--- SOURCE PASSAGE ---

Writing large number of records (bulk insert) to Access in .NET/C#
Asked Answered
T

8

55

What is the best way to perform bulk inserts into an MS Access database from .NET? Using ADO.NET, it is taking way over an hour to write out a large dataset.

Note that my original post, before I "refactored" it, had both the question and answer in the question part. I took Igor Turman's suggestion and re-wrote it in two parts - the question above and followed by my answer.

Tammitammie answered 15/8, 2011 at 19:55 Comment(6)
Very interesting, thanks for the post! Could you try to measure execution time using more precise Stopwatch() timer? Also I would suggest to remove Console.WriteLine, replace it by Debug.WriteLine. And one question why you measure time of TEMP table truncation? Interesting whether results would be the same.Dinh
Thanks for the suggestion of Stopwatch() and Debug. I learn something new each time I go onto this site. I measured the TEMP table truncation because in my "real-life" application I needed that as well. In every case, truncating the table (which had 100 000 rows) took less that 0.1 seconds. I had rerun this many times, and while the results varied, from say a low of 2.6 seconds for the fastest method to a high of 3 seconds, and for the slowest method from 84 to 89 seconds, the numbers I reported were typical.Tammitammie
What are you testing here? It seems to me that it's something one doesn't normally do, i.e., generate data on the fly and insert it row-by-row. Instead, you'd normally have a set of existing data that you want to insert, and you'd just use a SQL INSERT statement to do that. That DAO is faster with Jet/ACE data should be no surprise to anybody, as it was built around Jet from the beginning.Baldachin
@Marc. DAO's speed is not surprising to me. Long time ago I was dealing with processing thousands of records inside Access database from within VB6 program. The best performance I got was using DAO. Your findings are interesting and might be useful. But I think posting this as Question is not the right way to do. Stackoverflow allows sharing knowledge through Q/A. The way to do it is posting question and immediately posting the answer. This way, people will not assume you are looking for the answer and, at the same time, can suggest their options and/or vote for yoursUla
Hans: Tried the dbAppendOnly option. Ran it both ways 10 times, and for whatever reason there is variability in the results. Average time with the dbAppendOnly was 2.62 seconds, without it was 2.65 seconds. However, a T-Test showed no significant difference.Tammitammie
@MarcMeketon , Can you please have a look at this question and assisst with the code to perform the complex / bulk insert. There is funny behavior from Aceess - the same code is sometimes fast , slowa fter CompRepair , slow on different (even though smaller) data.Hunnicutt
T
83

I found that using DAO in a specific manner is roughly 30 times faster than using ADO.NET. I am sharing the code and results in this answer. As background, in the below, the test is to write out 100 000 records of a table with 20 columns.

---

According to the forum thread on bulk inserts into Access, roughly how many times faster than ADO.NET was DAO found to be when used in a specific manner?

--- GIVEN DATA ---

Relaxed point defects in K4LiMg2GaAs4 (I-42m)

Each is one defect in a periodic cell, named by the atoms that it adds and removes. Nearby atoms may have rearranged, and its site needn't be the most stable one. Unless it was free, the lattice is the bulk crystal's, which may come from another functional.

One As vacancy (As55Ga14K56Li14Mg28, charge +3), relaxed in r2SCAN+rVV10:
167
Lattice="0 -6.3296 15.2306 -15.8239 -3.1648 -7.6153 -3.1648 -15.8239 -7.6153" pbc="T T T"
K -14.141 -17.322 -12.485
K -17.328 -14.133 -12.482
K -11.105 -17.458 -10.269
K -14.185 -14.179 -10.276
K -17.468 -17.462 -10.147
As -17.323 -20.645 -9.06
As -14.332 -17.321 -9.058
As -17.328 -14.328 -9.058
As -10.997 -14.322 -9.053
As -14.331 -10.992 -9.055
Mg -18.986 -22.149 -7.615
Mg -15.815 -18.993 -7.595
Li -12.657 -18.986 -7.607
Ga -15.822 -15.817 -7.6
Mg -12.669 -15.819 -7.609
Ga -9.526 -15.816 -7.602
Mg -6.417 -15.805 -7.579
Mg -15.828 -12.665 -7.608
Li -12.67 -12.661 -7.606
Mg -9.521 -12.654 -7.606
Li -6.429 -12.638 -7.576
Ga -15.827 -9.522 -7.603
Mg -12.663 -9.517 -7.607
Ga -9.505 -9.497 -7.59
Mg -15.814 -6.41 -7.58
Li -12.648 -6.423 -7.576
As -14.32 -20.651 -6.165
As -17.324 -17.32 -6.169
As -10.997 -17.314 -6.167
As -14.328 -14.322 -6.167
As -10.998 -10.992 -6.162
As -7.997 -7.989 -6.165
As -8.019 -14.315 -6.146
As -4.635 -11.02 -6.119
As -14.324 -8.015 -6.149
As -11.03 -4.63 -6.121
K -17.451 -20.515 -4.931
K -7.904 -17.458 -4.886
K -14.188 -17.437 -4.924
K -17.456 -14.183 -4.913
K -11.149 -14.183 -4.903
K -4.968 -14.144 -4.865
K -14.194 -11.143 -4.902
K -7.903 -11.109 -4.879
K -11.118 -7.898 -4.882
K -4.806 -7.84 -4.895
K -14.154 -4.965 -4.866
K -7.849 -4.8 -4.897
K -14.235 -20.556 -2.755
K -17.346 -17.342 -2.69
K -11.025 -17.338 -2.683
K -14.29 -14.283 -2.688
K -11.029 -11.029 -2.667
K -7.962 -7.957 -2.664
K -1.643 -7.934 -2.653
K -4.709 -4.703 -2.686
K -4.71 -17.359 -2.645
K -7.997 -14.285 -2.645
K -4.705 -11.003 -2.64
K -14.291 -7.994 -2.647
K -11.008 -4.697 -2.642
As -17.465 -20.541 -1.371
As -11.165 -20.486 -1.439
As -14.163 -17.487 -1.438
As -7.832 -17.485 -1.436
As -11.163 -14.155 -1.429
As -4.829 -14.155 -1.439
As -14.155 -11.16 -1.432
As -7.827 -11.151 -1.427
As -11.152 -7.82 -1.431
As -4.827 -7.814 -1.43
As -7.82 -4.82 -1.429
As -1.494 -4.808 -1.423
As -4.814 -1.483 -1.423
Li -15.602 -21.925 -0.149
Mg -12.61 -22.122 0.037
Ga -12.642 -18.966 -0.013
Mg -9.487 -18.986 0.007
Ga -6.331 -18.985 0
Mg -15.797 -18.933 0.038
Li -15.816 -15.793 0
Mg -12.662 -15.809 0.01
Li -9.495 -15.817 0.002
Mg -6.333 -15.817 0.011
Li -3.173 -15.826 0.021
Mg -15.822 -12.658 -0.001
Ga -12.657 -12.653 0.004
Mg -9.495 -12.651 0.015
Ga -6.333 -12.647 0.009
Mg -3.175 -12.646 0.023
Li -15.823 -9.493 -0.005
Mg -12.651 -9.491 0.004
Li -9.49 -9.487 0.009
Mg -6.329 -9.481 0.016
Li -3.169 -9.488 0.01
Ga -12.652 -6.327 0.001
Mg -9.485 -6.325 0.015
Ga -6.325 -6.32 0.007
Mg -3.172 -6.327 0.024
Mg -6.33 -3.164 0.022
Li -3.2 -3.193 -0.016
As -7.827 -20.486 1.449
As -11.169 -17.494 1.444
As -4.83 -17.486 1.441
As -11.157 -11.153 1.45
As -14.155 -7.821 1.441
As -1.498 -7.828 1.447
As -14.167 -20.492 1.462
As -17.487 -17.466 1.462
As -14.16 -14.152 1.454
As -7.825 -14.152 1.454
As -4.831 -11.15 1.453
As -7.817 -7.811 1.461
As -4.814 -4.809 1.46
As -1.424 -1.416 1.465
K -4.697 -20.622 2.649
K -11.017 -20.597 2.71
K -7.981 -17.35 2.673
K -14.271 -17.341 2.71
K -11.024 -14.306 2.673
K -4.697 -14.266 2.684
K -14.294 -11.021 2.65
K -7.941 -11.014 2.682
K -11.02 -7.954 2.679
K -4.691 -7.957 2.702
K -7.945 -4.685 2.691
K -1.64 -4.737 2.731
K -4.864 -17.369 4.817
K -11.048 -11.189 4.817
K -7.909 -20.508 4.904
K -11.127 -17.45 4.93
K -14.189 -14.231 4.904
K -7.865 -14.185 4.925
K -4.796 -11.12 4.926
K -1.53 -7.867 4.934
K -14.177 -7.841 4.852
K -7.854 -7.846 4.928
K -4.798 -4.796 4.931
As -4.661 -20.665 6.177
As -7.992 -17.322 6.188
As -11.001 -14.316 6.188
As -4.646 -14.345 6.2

---

◆ **SOLUTION TO THIS PROBLEM**
Roughly 30 times faster.